Saturday, May 05, 2007

Jody Richards Misses Mark On Education Policy

The most basic economic theory states that lowering the price of a good increases demand for it. Education is a good and all consumers of education want to lower the price of it.


So why in the world do we continue to fall for foolish schemes like Jody Richards' College Opportunity Grants?

Establishing “College Opportunity Grants,” which would double the amount of need-based assistance given to students in the neediest 25th percentile of applicants.

Why don't we just call this "Soak The Middle Class" and quit pretending that putting our focus on expanding access to higher education by throwing more money at people based solely on their low incomes helps "education"?

I know. I am being insensitive and politically incorrect and Republican. But will someone explain to me how increasing demand -- and therefore the price -- of higher education by further subsidizing students who happen to have low incomes really benefits the state? It would be much more honest and correct to say that our goal is to create higher education opportunities for low income students by limiting them for those of mid-range means.

I fail to see how such class warfare benefits education. Seriously, Richards' "Grants" might legitimately claim to give at least a freshman year to some students of very limited means, but those same students have access to ample federal funds already.

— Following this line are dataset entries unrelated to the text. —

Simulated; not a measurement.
{"formula": "Sr2WO5", "space_group": "Cmcm", "property": "orbital make-up of the electronic states", "method": {"name": "r²SCAN, with Löwdin's projections of the states", "program": "our DFT code", "known_error": "In our tests on 61 crystals, our DFT code and VASP agreed within 0.05 eV on a centre and 1 point on a share nine times in ten, but another choice of orbitals often changes a share by 10 to 60% of itself, and typically moves a centre by 0.1 eV, or by 0.3 for an early metal's d and 0.7 for a metal's p."}, "notes": ["Our DFT code projects the states on free atoms' orbitals, made orthogonal by Löwdin's method, and our own script averages over energy, so counts and shares are approximate.", "A shell's centre is the mean energy of the middle 80% of its filled states, over all its element's atoms, and its marks are the means around their 10% and 90% points. Its count includes its share of the bonds, so a formally empty shell has one too.", "What a shell has below the lowest energy that is counted, as in the 2s bands of N, O and F, is left out, so its count can be short.", "Energies are from the valence-band top, and states are counted down to −12 eV. A shell may have gaps between its marks, so its centre is a mean and needn't be a level. Weight in a distant band can pull a mark far out, and the centre too.", "The shares of the highest filled and the lowest empty state are means over any states that are degenerate with them. Those within 0.3 eV can differ, since a flatter band nearby can outweigh that state.", "The rest of the states lies in shells that aren't named, such as most elements' outer s, or in no orbital, as between the atoms. Most metals' empty p shells aren't projected on, so their neighbours' counts and shares take in part of that weight.", "The empty d shell of Sr is projected on for the shares, and not for the counts.", "The d shell of Sr is wide enough to take in part of the neighbours' states, so its weight in the filled states can be too high.", "These states are calculated without spin–orbit coupling, which would split W 5d.", "The remaining notes are on the crystal's structure and ground state.", "In a wide-gap oxide of Ti, V, Nb, Ta, Mo or W, the gap in r²SCAN is typically 0 to 15% below the measured edge of absorption, by our tests."], "caution": "The crystal's structure or ground state is in some doubt; see the notes after the results.", "structure": {"cell": {"a": 3.971, "b": 12.324, "c": 10.93}, "sites": [["Sr", "8f", 0, 0.1408, 0.0697], ["W", "4c", 0, 0.8449, 0.25], ["O", "4c", 0, 0.3286, 0.25], ["O", "8f", 0, 0.0497, 0.6292], ["O", "8f", 0, 0.2647, 0.6194]], "relaxed_in": "r²SCAN", "starting_structure": "a calculated one from the Alexandria database"}, "values": {"filled_shells": {"W 5d": {"electrons_per_atom": 3.0, "centre_eV": -3.83, "lower_mark_eV": -4.8, "upper_mark_eV": -2.8}, "O 2p": {"electrons_per_atom": 5.0, "centre_eV": -1.84, "lower_mark_eV": -4.1, "upper_mark_eV": -0.3}}, "shares_within_0.3_eV_of_the_valence_band_top_percent": {"O 2p": 96, "Sr 4d": 2, "the rest": 2}, "shares_within_0.3_eV_of_the_conduction_band_bottom_percent": {"W 5d": 65, "O 2p": 26, "Sr 4d": 6, "the rest": 3}, "shares_of_the_highest_filled_state_percent": {"O 2p": 96, "Sr 4d": 2, "the rest": 1}, "shares_of_the_lowest_empty_state_percent": {"W 5d": 67, "O 2p": 25, "Sr 4d": 7, "the rest": 1}}, "ground_state": {"method": "r²SCAN", "program": "our DFT code", "energy_above_hull_meV_per_atom": 161, "magnetic_order": "none"}, "notes_on_the_results": {"notes": ["The remaining notes are on the crystal's structure and ground state.", "The crystal lies 161 meV per atom above another structure of this formula, one from our own calculations in space group C2/m.", "Another structure of this formula, one from the Materials Project in space group Pnma, lies 148 meV per atom below the crystal."]}, "run_times": {"this_property": ["Our DFT code, r²SCAN single point with density of states, 2 runs (16 atoms, 147 k-points, 1,125-point k-mesh for the density of states): 28 to 30 s each on 16 vCPUs (AMD EPYC).", "Of these, the runs added for the analysis of the shells (methods run: r²SCAN) used 7.5 vCPU-minutes.", "Of these, the runs added for the analysis of the band edges (methods run: r²SCAN) used 8.0 vCPU-minutes.", "A calculation may also rest on runs that weren't added for it."]}}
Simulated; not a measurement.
{"formula": "CdAs2", "space_group": "I4_122", "property": "surface energy and band edges", "of": {"face": "(2 1 1)", "terminations": ["half a plane of Cd, with As at 1.41 Å beneath it as cut", "half a plane of Cd, with As at 0.18 Å beneath it as cut"]}, "method": {"name": "r²SCAN+rVV10 on a slab, with HSE06 for the band edges that are marked so", "program": "dft", "known_error": "In our tests on ten faces, ionisation energies were on average 0.4 eV off in HSE06 and 0.8 in r²SCAN, and up to 1.1 and 1.7 too low (MgO), and seven faces' affinities 0.3 and 0.4 eV off on average, and up to 0.9 and 1.2; the surface energy is untested."}, "notes": ["The band edges given are the crystal's own.", "Broken As–As bonds may be left dangling, and a face that rebonds can have a far lower energy and other band edges.", "The surface stress is rough: in our test on one face of a metal, it went from 0.8 to 1.9 N/m with the mesh and the thickness.", "The cut leaves half of one plane on each side, and a face that ends in a whole plane can have very different values.", "The cut breaks 7.6 Cd–As (2.70 Å) and 1.9 As–As (2.44 Å) bonds per nm², for the two new faces together.", "The slab's two sides differ, so its energy and stress are their means, and any pair of numbers is in the order of the terminations.", "The slab is bare and stoichiometric. A learned potential (PET-OMat) chose its cut and starting positions, from which r²SCAN+rVV10 relaxed it, with its middle held. A reconstruction may have been missed."], "caution": "Some of these results are doubtful; see the notes after them.", "values": {"mean_surface_energy_J_per_m2": 0.78, "ionisation_energy_eV": [4.86, 5.14], "electron_affinity_eV": [4.25, 4.52], "ionisation_energy_hse06_eV": [4.97, 5.23], "electron_affinity_hse06_eV": [4.04, 4.31], "work_function_eV": [4.73, 5.0], "mean_tensile_surface_stress_averaged_over_directions_N_per_m": 0.4, "outer_atoms_move_out_from_slab_middle_A": [{"Cd": -0.95}, {"Cd": -0.01}]}, "structure": {"cell": {"a": 7.98, "c": 4.693}, "sites": [["Cd", "4a", 0, 0, 0], ["As", "8f", 0.4397, 0.25, 0.125]], "relaxed_in": "r²SCAN+rVV10", "starting_structure": "a calculated one from the Materials Project", "slab": {"atoms": 84, "thickness_A": 19.9, "surface_cell": {"a": 9.02, "b": 12.22, "gamma": 72.6}}}, "ground_state": {"method": "r²SCAN+rVV10", "program": "dft", "energy_above_hull_meV_per_atom": 0, "magnetic_order": "none"}, "notes_on_the_results": {"notes": ["Relaxing forms new Cd–As bonds of 2.61 Å in place of severed ones.", "It moves As atoms by up to 2.1 Å, so the values are of a face that has rearranged, and may no longer end as it was cut.", "The slab has no gap, because its faces have states of their own or charge passes between them. Moments or a larger reconstruction could open a gap and lower the energy.", "HSE06 was run on a mesh that is coarse for a slab with no gap, so its band edges are less sure.", "Another cut of this face gives 0.67 J/m², as the mean of its two sides.", "The remaining notes are on the crystal's structure and ground state.", "At its size, the gap in r²SCAN+rVV10 is typically 20 to 40% too narrow, by our tests, and can be under half the real one."]}, "run_times": {"this_property": ["The learned potential PET-OMat, first guess at the structure, which DFT may not use (6 atoms): 8 s on 4 vCPUs (Intel Xeon).", "The learned potential PET-OMat, screening and relaxations of candidate slabs, 3 runs (at most 128 atoms): from 26 s (1 face) to 3.8 min (13 faces) on 16 vCPUs, summing to 4.7 min.", "r²SCAN+rVV10 single point, 28 runs: from 25 s (12 atoms, 120 k-points) to 26 min (60 atoms, 30 k-points, cell with vacuum) on 16 vCPUs, summing to 2.0 h.", "r²SCAN+rVV10 single point, 4 runs: from 14 s (6 atoms, 240 k-points) to 2.7 min (6 atoms, 1,242 k-points) on 4 vCPUs, summing to 4.3 min.", "r²SCAN+rVV10 single point, 3 runs (cell with vacuum): from 7.2 min (72 atoms, 42 k-points) to 23 min (84 atoms, 30 k-points) on 32 vCPUs (AMD EPYC), summing to 39 min.", "r²SCAN+rVV10 relaxation in a fixed cell, 14 runs (cell with vacuum): from 3.6 min (48 atoms, 10 k-points, 3 steps) to 2.2 h (84 atoms, 12 k-points, 4 steps) on 16 vCPUs, summing to 4.7 h.", "r²SCAN+rVV10 single point with band energies, 5 runs (cell with vacuum): from 6.2 min (48 atoms, 18 k-points, bands at 18 k-points) to 44 min (72 atoms, 12 k-points, bands at 17 k-points) on 16 vCPUs, summing to 94 min.", "r²SCAN+rVV10 single point with band energies (6 atoms, 6×6×6 k-mesh, bands at 1 k-point): 7 s on 4 vCPUs (AMD EPYC).", "HSE06 single point with band energies (6 atoms, 6×6×6 k-mesh, bands at 3 k-points): 2.0 min on 16 vCPUs (AMD EPYC).", "HSE06 single point, 3 runs (cell with vacuum): from 23 min (30 atoms, 12 k-points) to 53 min (36 atoms, 8 k-points) on 16 vCPUs, summing to 1.7 h.", "HSE06 single point, 3 runs (6 k-points, cell with vacuum): from 19 min (48 atoms) to 45 min (60 atoms) on 32 vCPUs (AMD EPYC), summing to 99 min.", "Together these used 236 vCPU-hours.", "These runs were for 6 cuts of its faces together."]}}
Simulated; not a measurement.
{"formula": "Ni5SnAs", "space_group": "P4/mmm", "property": "optical response and colour of a metal", "method": {"name": "r²SCAN", "program": "dft", "known_error": "In our tests on 21 metals, its reflectance near 633 nm missed the measured one by 4 percentage points in the median, but by 19 to 28 in copper, TiN and AuAl₂, and in an earlier test by 38 in VN."}, "notes": ["The spectrum is that of independent particles, without local fields or spin–orbit coupling. The free electrons' damping isn't calculated, but taken as 0.1 eV. The transitions between bands are smeared by 0.1 eV, and their lifetimes, which would smooth peaks and dips, are left out.", "A reflectance is a flat surface's at normal incidence, and the colour is that of its mirror reflection in daylight. They and ε are means over polarisations. The film is free-standing and has that mean ε, and the sunlight is AM1.5G. The sphere is far smaller than the wavelength, and a value for a range is a mean over photon energy.", "The lowest plasmon is taken as the first energy at which ε₁ rises through zero with an ε₂ under 2, or under 5 if that zero is sharp. The strongest peak of energy loss can lie far higher. Over 8 eV ε₁ often grazes zero, so the plasmon can be many eV wide, and another zero could have counted. Its energy hasn't been tested against measurement."], "values": {"unscreened_plasma_energy_of_free_electrons_eV": 3.78, "least_unscreened_plasma_energy_over_polarisations_eV": 3.71, "polarisation_of_plasmon_and_onset": "none, as they are those of the mean ε", "lowest_plasmon_eV": 16.94, "interband_onset_eV": null, "reflectance_percent": {"450 nm": 44, "550 nm": 57, "633 nm": 61, "650 nm": 61}, "permittivity_at_633_nm": {"ε1": -6.6, "ε2": 18}, "interband_ε2": {"0.5 eV": 57, "0.75 eV": 59, "1 eV": 47, "1.25 eV": 43, "1.5 eV": 26, "2 eV": 17, "3 eV": 11, "5 eV": 7.3}, "plasmonic_quality_−ε1/ε2_at_633_nm": 0.37, "colour_CIELAB": {"L*": 80, "a*": -1, "b*": 12, "C*": 12}, "sunlight_absorbed_by_an_opaque_piece_percent": 39, "daylight_through_a_10_nm_film_percent": 29, "width_of_hyperbolic_range_eV": 0.0, "absorption_of_a_small_sphere_in_water_um2_per_um3": {"400 to 700 nm": 21, "700 to 1350 nm": 4.4}, "mean_interband_ε2_from_800_to_2500_nm": 46}, "structure": {"cell": {"a": 3.742, "c": 6.395}, "sites": [["Ni", "1a", 0, 0, 0], ["Ni", "4i", 0, 0.5, 0.2845], ["Sn", "1c", 0.5, 0.5, 0], ["As", "1b", 0, 0, 0.5]], "relaxed_in": "r²SCAN", "starting_structure": "a calculated one from the Open Quantum Materials Database"}, "ground_state": {"method": "r²SCAN", "program": "dft", "energy_above_hull_meV_per_atom": 0, "magnetic_order": "none"}, "notes_on_the_results": {"notes": ["The free electrons' plasma energy is 3.78 eV (3.7 across c and 3.9 along c). The mean ε₁ first rises through zero at 0.58 eV, but with an ε₂ of 62 that is too damped to count as a plasmon. The lowest zero that is sharp, or has little loss, is the plasmon at 16.94 eV.", "Up to 8 eV, the mean ε₂ of the transitions between bands has a local peak of 58 at 0.7 eV. It is already over 1 at 0.3 eV, the lowest energy that is looked at, so no onset is given. A clear window, in which it stays under 1 just above the plasmon, is looked for only where the plasmon lies under 5 eV.", "At 633 nm, depending on the polarisation, it reflects 62% across c and 58% along c, a contrast of 4 points.", "The absorption of a small sphere of it in water has no strong, clear peak between 0.5 and 5 eV, but rises to 53 μm² per μm³ by 5 eV. The sphere's plasmon needs ε₁ near −3.5 and a small ε₂.", "From 5.78 eV to 6.25 eV, ε₁ is negative for one polarisation and positive for another, and that is the widest of several such stretches. But to count as hyperbolic it has to be larger in size than ε₂ in both, and no such range is 0.05 eV wide. Within that stretch it comes nearest at 6.00 eV, where ε is 1.3 + 7.1i across c and −1.3 + 7.0i along c."]}, "run_times": {"this_property": ["r²SCAN single point with independent-particle optics (7 atoms, 640 k-points, 320-point k-mesh for the optics, 117 bands, k·p interpolation between the k-points): 79 s on 4 vCPUs (AMD EPYC)."]}}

If what we want is to improve schools, we should shift our focus to aiding more students who demonstrate a willingness to do the work necessary to complete a college degree. Let's incentivize achievement and not low incomes. It would be far better to tell kids in middle school that the only way they can live better than their parents is to work hard and we will help them get a college education. Instead, we tell them that mediocre effort and broke parents are all they need to get into college. Then we wring our hands because our students aren't prepared to do college work. Their failure succeeds only in raising prices for those who are more prepared, but less indigent. The biggest winner in this system is the politicians writing press releases about how much they care for the poor.